Feminism's Legacy: YouTube Catfights
Published in The Atlanta Journal-Constitution, July 30, 2007
By Mary Grabar
Much
clucking behind television anchor desks follows the airing of popular Internet
footage of girl fights. After
repeated displays of adolescent girls slapping each other, pulling hair and ripping
off clothes, news anchors wonder out loud about the reasons for their
popularity among YouTube and other internet viewers.
It's
no big secret: This is a genre of pornography.
The
occasional tough-girl fight on school grounds that once came across with
flinching embarrassment is now captured by a video camera for the titillation
of millions of sick viewers. The
violence factor and the authenticity of the fight are the draws that pull
viewers, at least according to the blurbs for the 64,200,000 links pulled up on
a Google search for "girl fights videos."
This
genre reflects societal trends and how women are viewed in our post-feminist
culture. It's the logical
conclusion of the sexual revolution officially announced in the ironically
titled "Summer of Love" forty years ago.
The girl fights
dramatize the reality behind "free love"; they display the insecurity,
competitiveness, and hostility that the sexual revolution has wrought. The recent trend began with girls
kissing each other, as they do in "Girls Gone Wild" video, a display made more
commonplace with the infamous Madonna-Britney Spears staged tongue tango in
2003.
Both
Madonna and Spears have provided the material for much "scholarship" for
feminist professors, who have made careers of analyzing such displays of
assertive sexuality as evidence of women's "empowerment."
As
women became more sexually "free," they had to up the ante to attract men,
hence girl fights over men (at least in men's imaginations).
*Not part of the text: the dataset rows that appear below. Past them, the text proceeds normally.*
MgHgZn2S4 (I-4, no. 82) by ML-PBEsol+U (remark: without LO-TO splitting) => highest-frequency Γ mode without LO–TO splitting 352 cm-1
BiCuGe2O6 (C2/c, no. 15) by ML-r2SCANh (remark: without LO-TO splitting) => highest-frequency Γ mode without LO–TO splitting 867 cm-1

Estimates from a network trained on simulations for known or invented materials.

When orthorhombic LaNi2Ga2 (No. 70) is calculated with ML-r2SCAN meta-GGA, the plasmonic quality −ε1/ε2 at 633 nm is 0.21. We ran ML-r2SCAN meta-GGA on Gd2ScCu12Au3 (F-43m) and found that its plasmonic quality −ε1/ε2 at 633 nm is 0.12.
# Predictions of a model fitted to DFT for known or invented materials (not simulated directly)

ML-r²SCAN+rVV10 run on AuPd3Te8 (space group C2/m) finished: rms Fermi velocity = 6.9 ×10⁵ m/s
ML-r²SCAN+rVV10 run on Be2AlHg2Te6Au (space group #5) finished: distance to the next conduction band = 0.3 eV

Q: What does ML-r2SCAN with HSE06 band edges give for the VPt$_{2}$/4H-SiC(0001) interface (remark: this method failed a lab check)?
A: The electron barrier is 1.8 eV.

Q: What does ML-r2SCAN with HSE06 band edges give for the TiCu$_{2}$Al/AlGaAs$_{2}$(110) interface (remark: this method failed a lab check)?
A: The electron barrier is 0.7 eV.

Q: What does ML-r2SCAN with HSE06 band edges give for the V$_{3}$Rh/SiGe(001) interface (remark: this method failed a lab check)?
A: The electron barrier is 0.7 eV.

Task: estimate the ML-r2SCAN with HSE06 band edges result for the LaZn$_{4}$/H-terminated diamond(111) interface (remark: this method failed a lab check).
Answer: electron barrier 4.1 eV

| crystal | space group | method | hyperbolic bandwidth [eV] |
|---|---|---|---|
| Mg2Zr2ScVAg4Sn2 | Cm | ML-r2SCAN meta-GGA | 0.000 |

Ca3O14SbSc3Si2 [P321] by ML-r2SCAN meta-GGA → largest squared thickness coupling factor 0.93 %
Ag2CaGeS4 [I-42m] by ML-r2SCAN meta-GGA → largest squared thickness coupling factor 4.72 %
CdF6FeLi [P321] by ML-r2SCAN+U and HSE06 → largest squared thickness coupling factor 0.13 %
Ba4Ca3F14 [P-62m] by ML-r2SCAN meta-GGA → largest squared thickness coupling factor 1.83 %
AlGd3MnS7 [P6_3] by ML-r2SCAN and HSE06 → largest squared thickness coupling factor 8.93 %
calcium borophosphate [P3_221] by ML-r2SCAN meta-GGA → largest squared thickness coupling factor 0.31 %
BeSnAsP [I212121] by ML-r2SCAN meta-GGA → largest squared thickness coupling factor 0.00 %
LaO24Y15 [C2] by ML-r2SCAN and HSE06 → largest squared thickness coupling factor 0.06 %
LaMnNiO6Sn [Pc] by ML-r2SCAN+U and HSE06 → largest squared thickness coupling factor 1.30 %
CaO16Ta6 [Fdd2] by ML-r2SCAN meta-GGA → largest squared thickness coupling factor 0.15 %
BiCl2NaO4S [P2_12_12_1] by ML-r2SCAN meta-GGA → largest squared thickness coupling factor 0.44 %
CdGa2Se4 [I-4] by ML-r2SCAN+rVV10 and r2SCAN → largest squared thickness coupling factor 0.70 %
As8Ga2HgPr2Si [I-42m] by ML-r2SCAN meta-GGA → largest squared thickness coupling factor 0.75 %
Cu2MgO2S2Si [Fmm2] by ML-r2SCAN meta-GGA → largest squared thickness coupling factor 3.58 %
ZnB2Te4 [Pc] by ML-r2SCAN+rVV10 and r2SCAN → largest squared thickness coupling factor 0.42 %
Be5SeS4 [P1] by ML-r2SCAN meta-GGA → largest squared thickness coupling factor 0.57 %
Ag2H2S3Se [C2] by ML-r2SCAN+rVV10 and r2SCAN → largest squared thickness coupling factor 2.88 %
O24PrY15 [C2] by ML-r2SCAN meta-GGA → largest squared thickness coupling factor 0.06 %
CrSSe [P2_13] by ML-r2SCAN and HSE06 → largest squared thickness coupling factor 0.09 %
HgO3Zn2 [P3] by ML-r2SCAN meta-GGA → largest squared thickness coupling factor 4.54 %
BaCCdF4Fe2Se2 [P4mm] by ML-r2SCAN meta-GGA → largest squared thickness coupling factor 0.58 %
AlCu2GaO2S2 [C2] by ML-r2SCAN meta-GGA → largest squared thickness coupling factor 0.78 %
BaCaLi4O8 [Imm2] by ML-r2SCAN meta-GGA → largest squared thickness coupling factor 1.01 %
Mg19Te15Se4 [I222] by ML-r2SCAN meta-GGA → largest squared thickness coupling factor 0.52 %
Ag2Ba2O11Tb2Y2 [Ama2] by ML-r2SCAN meta-GGA → largest squared thickness coupling factor 0.26 %
AgCaF6Tl [P4_2nm] by ML-r2SCAN meta-GGA → largest squared thickness coupling factor 0.07 %
Cd3N6Pt2S [I-42d] by ML-r2SCAN meta-GGA → largest squared thickness coupling factor 0.39 %
Ca2CrN4Zn [I-42m] by ML-r2SCAN meta-GGA → largest squared thickness coupling factor 4.93 %
BeZnHf2As4 [I-4] by ML-r2SCAN meta-GGA → largest squared thickness coupling factor 0.12 %
AsMgPSi [Cc] by ML-r2SCAN meta-GGA → largest squared thickness coupling factor 0.40 %
AmF6FeLi [P321] by ML-r2SCAN+U and HSE06 → largest squared thickness coupling factor 0.17 %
Estimates, from a fitted model

For each compound: ML-estimated bandgap [electron volts]; ML-estimated Young modulus [GPa]; ML-estimated atomic volume Ω [Å³]; ML-estimated fusion temperature [kelvin]; ML-estimated enthalpy of formation ΔH_f [eV/atom]
LiTmTe2: 1.87 53 28.1 1604 -1.4
Na2TiAg2S4: 2.07 39.1 22.0 1070 -1.0
NdMgBS4 (space group P21/m): 3.02 73 20.0 1367 -1.5
Zn0.4Cd0.6Ga2O4: 3.73 171 11.25 1808 -2.1
Cs2CuCl3.44Br0.56: 2.00 16.0 32.7 688 -1.7
Ca1.2Nd0.8CoO4: 1.58 171 12.09 1863 -2.7
lanthanum orthoantimonate: 3.95 128 14.29 1971 -2.7
Ag2SrSnS4: 1.59 41.0 23.6 1168 -0.9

The young man on a college campus today
is surrounded by young women, often dressed provocatively. He has his pick because today nearly
two-thirds of undergraduates are female.
But
at the same time, he will often face hostility inside the classroom.
Such an attitude
was brought to the public view in the recent Duke Lacrosse rape case, in which
a black stripper brought false rape allegations against members of the
university's lacrosse team. What
was telling was not only the zealous and now disbarred prosecutor's malfeasance,
but the eagerness of 88 Duke faculty members to automatically assign guilt to
the young men in a published "open letter" citing a "prevalence" of "sexism,
racism, and sexual violence" on campus.
One of the signers,
English Professor Cathy N. Davidson, then wrote in a North Carolina newspaper,
"We live in a situation where a group of white athletes at a prominent
university can get drunk and call out for a stripper the way they would a
pizza." Oddly, she presented the
profession of "exotic dancer" in noble terms, "a single black mother who takes
off her clothes for hire partly to pay for tuition at a distinguished
historically black college."
These
are the people who are writing the textbooks, lecturing, and giving
grades. An example of insult
against males is a class that made it to Young America's Foundation's list of
most bizarre and politically correct courses. This women's study class at Occidental College is simply
called "The Phallus." Such a course
emerges from the type of scholarship I've heard presented at conferences where
traditional logic and argumentative writing is indicted for characteristics
associated with maleness.
The
craziness and hostility inside many classrooms reflects the sexual aggressiveness
outside the classroom. In both
arenas collegiality between men and women has been destroyed. As young men abandon marriage and
college educations, they retreat into twisted and resentful ways of asserting
masculinity--and emulate rappers or disaffected pierced and tattooed rebels.
Forty
years ago, the "Summer of Love" was supposed to usher in a new era of
unrestricted, "non-possessive" sex and love. All "hang-ups" were to be shed, including the hang-up about
monogamy. Marriage was supposedly
exposed as an economic alliance under-girding a repressive capitalist system. And overarching all this "repression"was our Judeo-Christian culture, according to the propagandists.
Rather
than being "progressive," however, the cult of free love signaled a return to
the pagan ethos, where women, while still in that narrow window of their prime,
vied for the attention of men--then were discarded.
Funny, when
cleavage-baring, twenty-something news anchors look perplexed by footage of
girl fights. I'd like to tell
them: This all started with your mother's feminist movement.